● **What you should do**: Your job is to set down the stretch of entries that opens with the line containing "PdCo₃GeSi₃ [R3] by" and closes with the line containing "LiZrBi [P4/nmm] by". Keep both end lines, copy each exactly, and add nothing.

● **Data to process**:
Zr₂W₃N₅ [P6̄m2] by PBEsol → calculated band gap 0.00 eV
Sr2Cu2Al [Immm] by r2SCAN → calculated band gap 0.00 eV
Cs₃Br₂Cl [Cmcm] by HSE06 → calculated band gap 5.50 eV
PdCo₃GeSi₃ [R3] by LDA → calculated band gap 0.00 eV
Ta₃Cu [P4/mmm] by revTPSS → calculated band gap 0.00 eV
Cu₅Ge [R32], +2.4% biaxial strain in the (0001) plane by HSE06 → calculated band gap 0.00 eV
Ba2IrO4 [I4/mmm], +0.5% biaxial strain in the (110) plane by HSE12+SOC → calculated band gap 0.00 eV [observed: Ba2IrO4 (I4/mmm): band gap = 0.11 eV (film, 295 K, optical absorption edge)]
LiZrBi [P4/nmm] by HSE06 → calculated band gap 0.00 eV
YRu₂P₂ [I4/mmm], +1.12% shear strain between [100] and [001] by r2SCAN → calculated band gap 0.00 eV
Hf₄PtPd [P4/mmm] by HISS → calculated band gap 0.00 eV
La₂PtZn [Amm2] by HSE06 → calculated band gap 0.00 eV
MgAg₂GeSe₄ [I4̄], +0.8% uniaxial strain along [100] by r2SCAN → calculated band gap 0.99 eV
RuIrNiAl₃ [P4mm] by HSE03 → calculated band gap 0.00 eV
SiCl2 [Pnma] by DSH → calculated band gap 4.35 eV
CoSi₂ [I4/mcm] by HSE12 → calculated band gap 0.00 eV
LaYPd2 [Fm-3m], on the lattice of LaYAg2 by MS-B86bl → calculated band gap 0.00 eV
TiRhNi₂ [I4/mmm], on the lattice of TiRhCu2 by r2SCAN → calculated band gap 0.00 eV
AuCu4In2Sn [Pmm2] by optB86b-vdW → calculated band gap 0.00 eV
Pt₃SeS₃Te₂ [P3m1], +2.4% biaxial strain in the (0001) plane by r2SCAN → calculated band gap 0.00 eV
cubic CdTe by MS2 → calculated band gap 1.00 eV [observed: band gap = 1.5 eV (sphalerite, at Γ)]
Ca₂Mg₄SSe₅ [P1̄] by GW (G0W0 from HSE06) → calculated band gap 4.09 eV
Ba₄SbCl₅ [Immm], on the lattice of Ba4AsCl5 by PBEsol → calculated band gap 1.03 eV
LaCa₄Mg [P4/mmm] by HSE06 → calculated band gap 0.00 eV
InGa₆P₄Sb₃ [Cm] by rev-vdW-DF2 → calculated band gap 0.00 eV
KLiWO4 [I-4] by B3PW91 → calculated band gap 7.09 eV
TaCuSi₂ [P4/nmm] by r2SCAN+SOC → calculated band gap 0.00 eV
VMoP₂ [Pmm2], 1 + 1 superlattice by HSE06 → calculated band gap 0.00 eV
Al₂S₂Se [I4₁md] by GW (G0W0 from r2SCAN) → calculated band gap 4.66 eV
Ba₂CaPbSe₄ [P2/m] by HSE06 → calculated band gap 2.76 eV
Pb₄SnTe₅ [I4/mmm] by r2SCAN+rVV10 → calculated band gap 0.73 eV [observed: Pb0.8Sn0.2Te (alloy, Fm-3m): band gap = 0.21 eV (300 K, p-type, electrolyte contact, near-surface region, capacitance-voltage extrapolation)]
ordered Hf₀.₅Ti₀.₅C [Pmmn] by HSE06 → calculated band gap 0.00 eV
ScHfAl₄ [F4̄3m] by HSE06 → calculated band gap 0.00 eV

● **Result for this task**:
PdCo₃GeSi₃ [R3] by LDA → calculated band gap 0.00 eV
Ta₃Cu [P4/mmm] by revTPSS → calculated band gap 0.00 eV
Cu₅Ge [R32], +2.4% biaxial strain in the (0001) plane by HSE06 → calculated band gap 0.00 eV
Ba2IrO4 [I4/mmm], +0.5% biaxial strain in the (110) plane by HSE12+SOC → calculated band gap 0.00 eV [observed: Ba2IrO4 (I4/mmm): band gap = 0.11 eV (film, 295 K, optical absorption edge)]
LiZrBi [P4/nmm] by HSE06 → calculated band gap 0.00 eV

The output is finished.